To do this we need to be aware of:
- What God says in Scripture His Church is to be
- What God has done through history to build His Church
But while I do not believe we need to reinvent the church, I do believe we must always contextualize the ministry of our congregations to be relevant to the cultures where we live; and to be relevant to any cultures in which we may minister.
Consider what missiologist Lesslie Newbigin observed:
If the gospel is to be understood… if it is to be received as something which communicates the Truth about the real human situation, if it is as we say “to make sense”, it has to be communicated in the language of those to whom it is addressed and it has to be clothed in symbols which are meaningful to them. Those to whom it is addressed must be able to say: “Yes, I see.”
The desire for Relevance does not necessarily change or minimize the Truths of our Faith. Instead it is an attempt to express and communicate the historic Biblical Truths in ways that are meaningful and applicable to contemporary and changing contexts.
In other words, we want to embrace and embody the historic Christian faith in ways that are relevant to the culture(s) in which we live & minister.
Just as a missionary going to a foreign country would be expected to adopt the language, dress, and appropriate customs & mannerisms of that culture, so we ought to be sensitive to our culture (and various sub-cultures). We use our freedom in Christ to adjust & adopt appropriate forms that will enable us to speak clearly to the people of the glory of Christ, and of the eternal truth of the gospel.
But while we must be contextual, we must be contextual without negating or neglecting the foundations laid by our forefathers in the Faith.
This is what the LORD says: “Stand at the crossroads and look; ask for the ancient paths, ask where the good way is, and walk in it, and you will find rest for your souls. But you said, ‘We will not walk in it.’ – Jeremiah 6.16
Do not move an ancient boundary stone set up by your forefathers. – Proverbs 22.28
Here are some practical principles:
- I affirm God has worked through His church throughout history, and that the church is God’s primary mission agency. Much wisdom has been gained through the ages, and we are wise to learn from those who have come before us.
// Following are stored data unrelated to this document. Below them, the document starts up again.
formula & space group & system & method & remark & mean atomic volume [Å³ per atom] & measured \\
\hline
WMo3S6Se2 & P-6m2 & - & GFN1-xTB (tight binding) & doubtful: it relaxed to a cell whose proportions differ from the given one's by over 8% & 18.1 & - \\
rock salt AlN & - & - & DFT (PBEsol) & - & 8.3 & AlN (P63mc): volume 10.43 Å³/atom (diffraction) \\
TiNbB4 & P6/mmm & - & DFT (PBEsol) & - & 8.7 & - \\
trigonal W$_2$S$_3$Se & P$\bar{3}$m1, trigonal & P$\bar{3}$m1 ordering, 20% unlike pairs & PBE+D3(BJ) & - & 18.0 & - \\
tetragonal KC & I4$_1$/acd, tetragonal & - & DFT (PBEsol) & - & 25.7 & volume 26.00 Å³/atom (diffraction) \\
orthorhombic Ga$_4$AlAs$_5$ & Imm2, orthorhombic & -1.5% uniaxial deformation along [100] & DFT (PBEsol) & - & 22.8 & - \\
rhombohedral In$_2$Ga$_3$NAs$_4$ & R3m, rhombohedral & - & DFT (LDA) & - & 21.7 & - \\
Ga2O3 & Ia-3 & - & CHGNet 0.3.0 (machine-learned potential) & - & 10.4 & Ga2O3 (C2/m): volume 10.44 Å³/atom (273 K, diffraction) \\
We ran AM05 on the (110) facet of TiSnTe₄ (Imma, orthorhombic) (8.5 Å thick film) (remark: doubtful) and found that its electron work function is 5.14 eV. We ran PBEsol on the (100) facet of PtNiGe₂ (Pmn2₁, orthorhombic) (3.6 Å thick film) (remark: doubtful) and found that its electron work function is 4.91 eV. When the (001) facet of C49 TiSi₂ (8.8 Å thick film) is calculated with PBE, the electron work function is 4.49 eV. In experiments on TiSi2 (Fddd), the work function is 3.95 eV. We ran PBE on the (0001) surface of NbCo3 (P63/mmc) (8.3 Å film) and found that its electron work function is 4.97 eV. When the (10-11) surface of Al (R-3m) (17.5 Å film) is calculated with r²SCAN+D4, the electron work function is 4.25 eV. In experiments on Al (phase not stated), the work function is 4.2 eV (value at 0 K). When the (110) surface of VMn (Pm-3m) (4.0 Å film) is calculated with revPBE (remark: doubtful), the electron work function is 4.46 eV. We ran PBEsol on the (110) facet of SrPdPtAs₂ (P4/nmm, tetragonal) (4.4 Å thick film) and found that its electron work function is 3.82 eV. When a (001) slab of NiCu₆ (~8 Å thick ({311} of the parent cubic lattice), outermost Cu replaced by Au) is calculated with r²SCAN, the electron work function is 5.01 eV. We ran PBE on the (101̄0) facet of CaGa₂ (P6₃/mmc, hexagonal) (7.8 Å thick film) and found that its electron work function is 4.39 eV. When the (11-20) surface of GaVGe2 (P3m1) (4.1 Å film) is calculated with PBE, the electron work function is 4.22 eV. When a (100) slab of NbMnGe₄ (thickness ≈ 8 Å, indexed as {001} in the underlying tetragonal cell, Si substituted for the outermost Ge) is calculated with PBE, the electron work function is 4.54 eV. We ran PBEsol on a (001) slab of NiB (approximately 9 Å thick, with C on the outermost B sites) and found that its electron work function is 5.33 eV. We ran LDA on the (0001) surface of Ru3Ga (P63/mmc) (4.3 Å film) and found that its electron work function is 5.13 eV. When the (110) surface of MnFeNi (I4mm) (6.9 Å film) is calculated with PBE (remark: not the ground state), the electron work function is 4.33 eV. When the (001) facet of alpha-Cr (12.7 Å thick film) is calculated with vdW-DF2 (remark: doubtful), the electron work function is 3.51 eV. Measurements on Cr (Im-3m) find a work function of 4.6 eV (clean surface). We ran PBE on the (100) surface of D022 ZrAl3 (I4/mmm) (7.9 Å film) and found that its electron work function is 4.18 eV. Experiment gives ZrAl3 (phase not stated) a work function of 3.31 eV (1400 K, approximate). We ran PBEsol+D3 on the (100) facet of Al₂Cu (C2/m, monoclinic) (20.1 Å thick film) and found that its electron work function is 4.27 eV. We ran PBE on the (100) surface of ScCuP2 (P4/nmm) (7.2 Å film) and found that its electron work function is 4.20 eV. When the (100) facet of Ti₂Mo₅ (C2/m, monoclinic) (9.8 Å thick film) is calculated with r²SCAN, the electron work function is 3.79 eV. When the (100) facet of CrPAs (C2/m, monoclinic) (14.6 Å thick film) is calculated with r²SCAN (remark: doubtful), the electron work function is 4.67 eV. When the (010) facet of ordered Hf₀.₅Ti₀.₅N (Pmmn, orthorhombic) (4.4 Å thick film) is calculated with PBEsol, the electron work function is 2.90 eV. When the (001) surface of PdPtTe2 (C2/m) (6.8 Å film) is calculated with PBEsol, the electron work function is 4.53 eV. When the (101̄0) facet of TaMoN₂ (P3̄m1, trigonal) (10.0 Å thick film) is calculated with PBE, the electron work function is 4.19 eV. When a neutral Te-on-Sb antisite in a sheet of BiSbTe3 (20-atom cell) is calculated with PBE, the electron work function is 4.78 eV.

We ran HSE06+D3 on In3GaSe3S (Cm) (+2% biaxial strain in the (100) plane) and found that its theoretical band gap is 1.04 eV.
When KMgAsO4 (I-4) is calculated with DFT-HSE06, the theoretical band gap is 5.81 eV.
When HfNiGa (P-62m) (+3% isotropic strain within the (0001) plane) is calculated with DFT-HSE06, the theoretical band gap is 0.00 eV.
Experiment gives unstrained NbGe2 (P6222) a band gap of 0 eV (a metal, no gap). When NbGe2 (I4/mmm) (+1.5% isotropic strain within the (001) plane) is calculated with vdW-DF2, the theoretical band gap is 0.00 eV.
We ran DFT-HSE06 on PbSnGePAs (P1) and found that its theoretical band gap is 0.00 eV.
We ran DD-RSH-CAM on Pb2TiO4 (I4/mmm) (at the lattice parameters of Ca2TiO4) and found that its theoretical band gap is 2.39 eV.
When PbZnSe2 (Pmc21) is calculated with DFT-r2SCAN, the theoretical band gap is 1.25 eV.
When ZnTiF6 (Fm-3m) is calculated with DFT-PBEsol, the theoretical band gap is 4.34 eV.
When MgAg2SnSe4 (I-42m) (-1.5% isotropic strain within the (110) plane) is calculated with PBEsol+D3(BJ), the theoretical band gap is 0.00 eV.
When Ba2LaRuO6 (R-3) is calculated with GW (G₀W₀@r2SCAN), the theoretical band gap is 1.87 eV.
We ran DSH on Ruddlesden-Popper Ba2SnO4 (I4/mmm) (+4.5% shear strain between [110] and [001]) (remark: doubtful: differences from other cells or methods may come from unequal k-meshes, smearings or other settings) and found that its theoretical band gap is 5.63 eV.
When CaZnV2O7 (C2) is calculated with DFT-HSE06, the theoretical band gap is 4.52 eV.
When Co3CuInBi (P3m1) is calculated with DFT-PBEsol, the theoretical band gap is 0.00 eV.
We ran DFT-HSE06 on In5GaSb6 (C222) (+1% isotropic strain within the (010) plane) and found that its theoretical band gap is 0.17 eV.
When HfTiPt9In (I4/mmm) is calculated with DFT-r2SCAN, the theoretical band gap is 0.00 eV.
When BS (rhombohedral (r-BS), R-3m) is measured, the optical gap is 3.1 eV (powder, absorption onset at 400 nm, p-type, UV-vis absorption). When BS (Fmm2) is calculated with DFT (LDA), the theoretical band gap is 1.83 eV.
We ran DFT-HSE06 on BaFeCoP2 (F222) and found that its theoretical band gap is 0.00 eV.
When Pt3PdSe8 (R-3m) (strained +3.6% in shear between [11-20] and [0001]) is calculated with HSE06+D3(BJ), the theoretical band gap is 0.00 eV.
When Pb4Ge3Sn (Cmm2) is calculated with LAK, the theoretical band gap is 0.00 eV.
We ran M06-SX on SrMoS4 (I41/amd) (+3% biaxial strain in the (001) plane) and found that its theoretical band gap is 2.19 eV.
We ran HSE06+D3(BJ) on AgC4N3 (Ima2) and found that its theoretical band gap is 4.68 eV.
We ran vdW-DF-C09 on Sr2CuNiO3Se (P4/nmm) and found that its theoretical band gap is 0.00 eV.
When LaIrCoSi2 (I-4m2) is calculated with DFT-HSE06, the theoretical band gap is 0.00 eV.
When ScGaAl2O6 (P-3m1) (-3% uniaxial strain along [0001]) is calculated with DFT-r2SCAN, the theoretical band gap is 4.11 eV.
First-principles data

HSE predicts that Si3C2S2 (P-4m2) has a theoretical bandgap energy of 1.1 eV.

an optimally tuned hybrid with spin-orbit coupling predicts that Zn$_{2}$LiBS$_{4}$ (Pmc2$_{1}$, #26) has a theoretical bandgap energy of 5.0 eV.

GGA-PBEsol gives GeO$_{2}$ (I4/m, #87) a theoretical bandgap energy of 2.9 eV. Measurements on GeO2 (rutile, P42/mnm) find a band gap of 4.6 eV (single crystal, spectroscopic ellipsometry).

r2SCANh gives Ag15Al8RhB8Se32 (P-4) a theoretical bandgap energy of 1.6 eV.

HSE gives Tl$_{3}$AsSe$_{3}$ (R3m, #160) a theoretical bandgap energy of 1.3 eV. As measured, it has a band gap of 1.3 eV.

DD-r2SCANH gives AlSiC$_{2}$ (P$\bar{3}$m1, #164) a theoretical bandgap energy of 1.8 eV.

r²SCAN gives RhTlO$_{3}$ (Pnma, #62) a theoretical bandgap energy of 0.0 eV.

HSE gives ZnAl4P2Se4 (C222) a theoretical bandgap energy of 2.8 eV.

r2SCAN+rVV10 gives Be$_{2}$Y$_{3}$B$_{4}$ (P$\bar{3}$m1, #164) a theoretical bandgap energy of 0.0 eV.

HSE gives ScMg$_{6}$AgS$_{8}$ (Fm$\bar{3}$m, #225) a theoretical bandgap energy of 3.1 eV.

HSEsol gives AlCd$_{8}$MgAg$_{15}$Ge$_{7}$Se$_{32}$ (P1, #1) a theoretical bandgap energy of 0.7 eV.

r²SCAN predicts that MoTaHf$_{2}$C$_{4}$ (R$\bar{3}$m, #166) has a theoretical bandgap energy of 0.0 eV.

r2SCAN+rVV10 predicts that HgIn2Se3S (R-3m) has a theoretical bandgap energy of 0.2 eV.

HSE predicts that Hf$_{3}$MgAg$_{2}$Se$_{8}$ (R$\bar{3}$m, #166) has a theoretical bandgap energy of 1.1 eV.

HSE06 with spin-orbit coupling gives In3Al7Sb10 (C222) a theoretical bandgap energy of 1.3 eV.

HSE gives V$_{3}$Sc$_{2}$Ag$_{3}$O$_{12}$ (Ia$\bar{3}$d, #230) a theoretical bandgap energy of 3.7 eV.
## (310)-oriented TiRe$_{2}$FeAl$_{2}$ surface (space group C2/m, no. 12)
r²SCAN results
work function: 4.62 eV

## (130)-oriented ZrGeSi surface (space group Cmcm, no. 63)
GGA-PBEsol results
work function: 4.16 eV

## (30$\bar{3}$2)-oriented ZrPtGa surface (space group P$\bar{6}$2m, no. 189)
r²SCAN results
work function: 4.00 eV

## (001)-oriented Na$_{14}$Li surface (space group P4$_{2}$/mnm, no. 136)
r²SCAN results
work function: 2.69 eV

## (010)-oriented CaLu$_{2}$Rh$_{2}$GeSi$_{2}$ surface (space group Cmc2$_{1}$, no. 36)
r²SCAN results
work function: 3.00 eV

## (10$\bar{1}$1)-oriented Zr$_{5}$Bi$_{3}$ surface (space group P6$_{3}$/mcm, no. 193)
r²SCAN+rVV10 results
work function: 3.71 eV

## Fe5Co4Si (space group Cmmm), (100) surface
r²SCAN results
work function: 4.83 eV

## (30$\bar{3}$1)-oriented LaPd$_{5}$ surface (space group P6/mmm, no. 191)
r²SCAN results
work function: 4.08 eV

## TaIr (space group P4/mmm), (101) surface
r²SCAN results
work function: 4.40 eV

## (100)-oriented Nb$_{3}$MoBS$_{4}$ surface (space group I4/mcm, no. 140)
r²SCAN results
work function: 5.47 eV

## (001)-oriented NiIrGe$_{2}$ surface (space group P2$_{1}$/m, no. 11), treated as non-magnetic
r²SCAN+rVV10 results
work function: 4.70 eV

## (001)-oriented ZrTiGe surface (space group P4/nmm, no. 129)
r²SCAN results
work function: 3.22 eV

## (001)-oriented Ba$_{2}$Sc$_{8}$Co$_{3}$Ir$_{5}$ surface (space group I4/mmm, no. 139)
r²SCAN results
work function: 2.35 eV

## (010)-oriented Cu$_{19}$O$_{10}$ surface (space group P2/m, no. 10)
r²SCAN+U+rVV10 results
work function: 5.26 eV

## Nb2N3 (space group Pnma), (100) surface
r²SCAN results
work function: 5.06 eV

## (01$\bar{1}$5)-oriented Sr$_{3}$Ru$_{2}$O$_{9}$ surface (space group R$\bar{3}$m, no. 166)
r²SCAN results
work function: 5.70 eV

At the TASK level, Pb₃SiO₆ [R3̄, #148] shows a calculated Eg of 0.96 eV. At the HSE06 hybrid DFT level, Hg₄Zn₂S₃Se₃ [P3m1, #156] shows a calculated Eg of 0.44 eV. At the r2SCAN meta-GGA level, monoclinic Cu₂SiS₃ (uniaxial strain ε = +1.2% along [001]) shows a calculated Eg of 1.51 eV. In the lab, unstrained Cu2SiS3 (Cc) shows a band gap of 2.56 eV (powder). According to HSE06 hybrid DFT, HgZn₃STe₃ [P3m1, #156] ((101̄0) in-plane biaxial strain of +2.4%, no out-of-plane cell relaxation) has a calculated Eg of 0.40 eV. At the GW (G0W0 from PBE) level, GaAl2As3 [C2221] shows a calculated Eg of 1.82 eV. According to HSE06 hybrid DFT, Zr₂S₃Te [Pmn2₁, #31] has a calculated Eg of 0.38 eV. According to WC, NaLiCdSnS₃Se [P1, #1] has a calculated Eg of 1.34 eV. At the LAK level, Tl₂H₂I₃Br [Fmm2, #42] ((001) in-plane biaxial strain of -0.5%) shows a calculated Eg of 2.68 eV. According to HSE12, Fe₆Co₂NiSi₃ [Imm2, #44] has a calculated Eg of 0.00 eV. At the HSE06 hybrid DFT level, Rb2CuBi [Cmcm] shows a calculated Eg of 1.14 eV. At the HISS level, Li4Hf2ZnIn5 [I4/mmm] shows a calculated Eg of 0.00 eV. At the r2SCAN meta-GGA level, ZrCo2Sb2 [I4/mmm] shows a calculated Eg of 0.00 eV. At the HSE06 hybrid DFT level, Cs₂NaInI₄ [P2/m, #10] ((001) in-plane biaxial strain of +3%) shows a calculated Eg of 3.42 eV. At the GW (G0W0 from HSE06) level, BaFCl [P4/nmm, #129] shows a calculated Eg of 8.54 eV. At the evGW0@r2SCAN level, Ba2GaO3Cl [P4/nmm] (on the lattice of Ba2ScO3Cl) shows a calculated Eg of 3.25 eV. According to DFT (PBEsol), Sc3CPb [Pm-3m] (on the lattice of Sc3BPb) has a calculated Eg of 0.00 eV.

Computed values

NaAcPb2S4 (I4/mmm), Cd substituting for Na, 1 in 4 / HSE06 / calculated widest gap near the Fermi level: 1.342 eV / calculated gap between filled and empty levels: 0.000 eV
MgTbNi (Cmcm) / PET-OMat-S (machine-learned potential) / formation energy: -0.3 eV/atom
Ta3VN4 (P-6m2), neutral Ta vacancy defect (site 2 of 2), 32-atom cell / GGA-PBEsol / calculated gap between filled and empty levels: 0.000 eV
CuAgIn2Te4 (Pm) / GGA-PBEsol / density of states within about 0.4 eV of the Fermi level: 0.130 states/eV per atom / energy of mixing from AgInTe2 and CuInTe2 in the Pmn21 structure: 1.602 meV/atom
PdNb2S2Se4 (C2/m), neutral S-on-Se antisite defect (next to 2 Nb and 1 Pd), 27-atom cell, from the pure elements / SevenNet-l3i5 (machine-learned potential) (remark: doubtful: it includes the strain energy of another functional's geometry) / formation energy: -0.1 eV
TiTaNbCo9 (P4mm), neutral Ta vacancy, 48-atom cell / GGA-PBEsol (remark: doubtful) / density of states within about 0.4 eV of the Fermi level: 1.297 states/eV per atom / spin polarisation near the Fermi level: -13.98 % / net spin moment of the cell: 9.767 μB / largest spin moment on one atom: 0.826 μB
MgY3Ag4 (P4/mmm), neutral Ag vacancy defect, 32-atom cell, from the pure elements / GGA-PBEsol / formation energy: 1.2 eV
Hf2ZnC (P21/m), neutral Zn vacancy defect, 32-atom cell / HSE06 / density of states within about 0.4 eV of the Fermi level: 0.332 states/eV per atom
Nb5Si3 (Fmmm), Sc-on-Nb substitution (4-fold site), 1 in 20 / r2SCAN-L / density of states within about 0.4 eV of the Fermi level: 0.374 states/eV per atom
ScAuGa (P-62m) / r²SCAN / density of states within about 0.4 eV of the Fermi level: 0.291 states/eV per atom
Be2Zn5S4Se3 (R3m), neutral Zn interstitial, 56-atom cell / r²SCAN / net spin moment of the cell: 0.000 μB / largest spin moment on one atom: 0.000 μB
KCoCl3, film with its surfaces parallel to the (10-10) planes, about 12 Å thick (on the ordered crystal's own axes), with Rb for the outermost K / PBEsol+DMFT / largest lasting moment of a d shell in the paramagnet: 2.849 μB / largest instantaneous moment of a d shell: 2.876 μB
KNa2VSe4 (I-42m), (100) surface, 7.5 Å film / GGA-PBEsol / ionization potential: 5.7 eV
Co5Ni3Si4 (Pm), neutral Si vacancy defect (site 4 of 4), 24-atom cell / HSE06 / density of states within about 0.4 eV of the Fermi level: 0.259 states/eV per atom / spin polarisation near the Fermi level: -7.55 % / net spin moment of the cell: 14.35 μB / largest spin moment on one atom: 1.839 μB
(110)-oriented ZnAl3 surface (P4/mmm), 10.0 Å film / r2SCAN+D3(BJ)-ATM / calculated band gap: 0.0 eV
Cd6S5Se (Cm) / r²SCAN / volume: 26 Å³/atom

formula	space group	method	remark	volume [Å3/atom]
Bi1 I1 Mn1 Se2	C2/m, monoclinic	DFT-LDA	-	25.9
Cd1 Mn1 Te2	R3m, rhombohedral	GGA-PBE	not the ground state	34.1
DFT results

Na4LiF5 (I4/mmm) by DFT-PBE (remark: doubtful) => hole mass (harmonic mean over directions) 4.105 m_e
Hg2MnAlO5 (Ima2) by PBE+U => formation energy -1.67 eV per atom
Nb2SeTe3, freestanding sheet, uniaxial Δa/a0 = -0.8%, with a the shortest lattice vector by WC => density of states within about 0.2 eV of the Fermi level 0.912 states/eV per atom
CdSnO2, freestanding sheet by DFT (LDA) (remark: doubtful) => ionization potential 5.07 eV
TiCo3O6 (R3) by DFT-PBEsol => largest spin moment on one atom 2.314 μB
YHfC4 (Pmmm), (001) biaxial strain, ε = -0.5% by DFT-PBEsol => longest distance from Y to its first shell of neighbours 2.914 Å, strain normal to the (001) plane 0.145 %
SnBeS2 (P-6m2) by r2SCAN+rVV10+SOC => mean electron effective mass 1.00 electron masses
In2GaN2As (P3m1) by PET-OMat-S (machine-learned potential) => bulk modulus 87 GPa
Pt2NiCu3 (P-3m1), (0001) biaxial strain, ε∥ = +2%, ε⊥ = 0 by MACE-MPA-0 (machine-learned potential) => energy relative to the unstrained cell 13.62 meV/atom, mean in-plane stress, positive in tension 7.671 GPa
La2SbO2 (I4/mmm) by DFT-PBEsol => formation energy -2.77 eV per atom
Ga4Al2As5Sb (Pm) by PET-MAD-S 1.6 (machine-learned potential) => lowest optical phonon at the zone centre (negative if imaginary) 53.36 cm⁻¹
CsGeI3 (R3m), (11-20) biaxial strain, ε = -0.5% by HSE06@PBE => calculated smallest direct gap 1.014 eV [lab value: unstrained CsGeI3 (R3m): band gap 1.6 eV]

Simulation summary

Compound	System	Functional	Remark	Core-level Mo 3d5/2 binding energy (from the Fermi level, calibrated to one measured line) [eV]	Core-level Mo 3d5/2 binding-energy shift (relative to the substrate's own line) [eV]	Initial-state part of the Mo 3d5/2 shift (relative to the substrate's own line) [eV]	Final-state (screening) part of the Mo 3d5/2 shift (relative to the substrate's own line) [eV]
pristine Mo(110)	surface Mo atom (bonded to 10 Mo, and to Br of the adsorbate; level with the adsorbate-free surface's top heavy atom; one of 2 alike) beside intact adsorbed HBr, adsorbed at a surface density of 0.89 × 10¹⁴ per cm²	r²SCAN ΔSCF on r²SCAN+rVV10 geometries	at best metastable, as a reacted form is lower	227.73	-0.17	-0.03	-0.14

- Therefore we must be committed to doing ministry & theology, with intentional continuity with the Historic Christian Faith, under the authority of God’s Word.
- At the same time, we must seek to be sensitive to our culture and contextualize our ministry accordingly. We must also be careful not to fall into the traps of syncretism or cultural accommodation, or any other practice that compromises the gospel of Jesus Christ.
- Relevance also means that we should be sensitive to specific (sometimes unique) issues facing our contemporary culture(s), and the context in which we live and serve, and to speak prophetically to those issues in accordance with faithful Biblical theology.
In short, we are informed by the past, and we should be connected to our heritage, but we must be a living community of learners, willing to adapt and change in order to be both more faithful to Christ and more effective for the sake of His Kingdom.
And rather than reinventing, and becoming like the Emergents, we can adopt convergence. Convergence means that we take the best practices and resources of the past and integrate them with contemporary expressions in the context of our community.
This is, in large part, what it means to be Missional. And being missional does not require reinventing, just a little recovering and a little sensitivity and a lot of application.
Every Church Missional

Every church is called to be a “missional church”. The fact that we have turned the word mission into an adjective testifies to the American church’s frayed ecclesiology. A non-missional church is not a church in the first place, but in a culture largely devoid of theological vocabulary, this language has become necessary to remind us that the church exists not for ourselves, but for the world.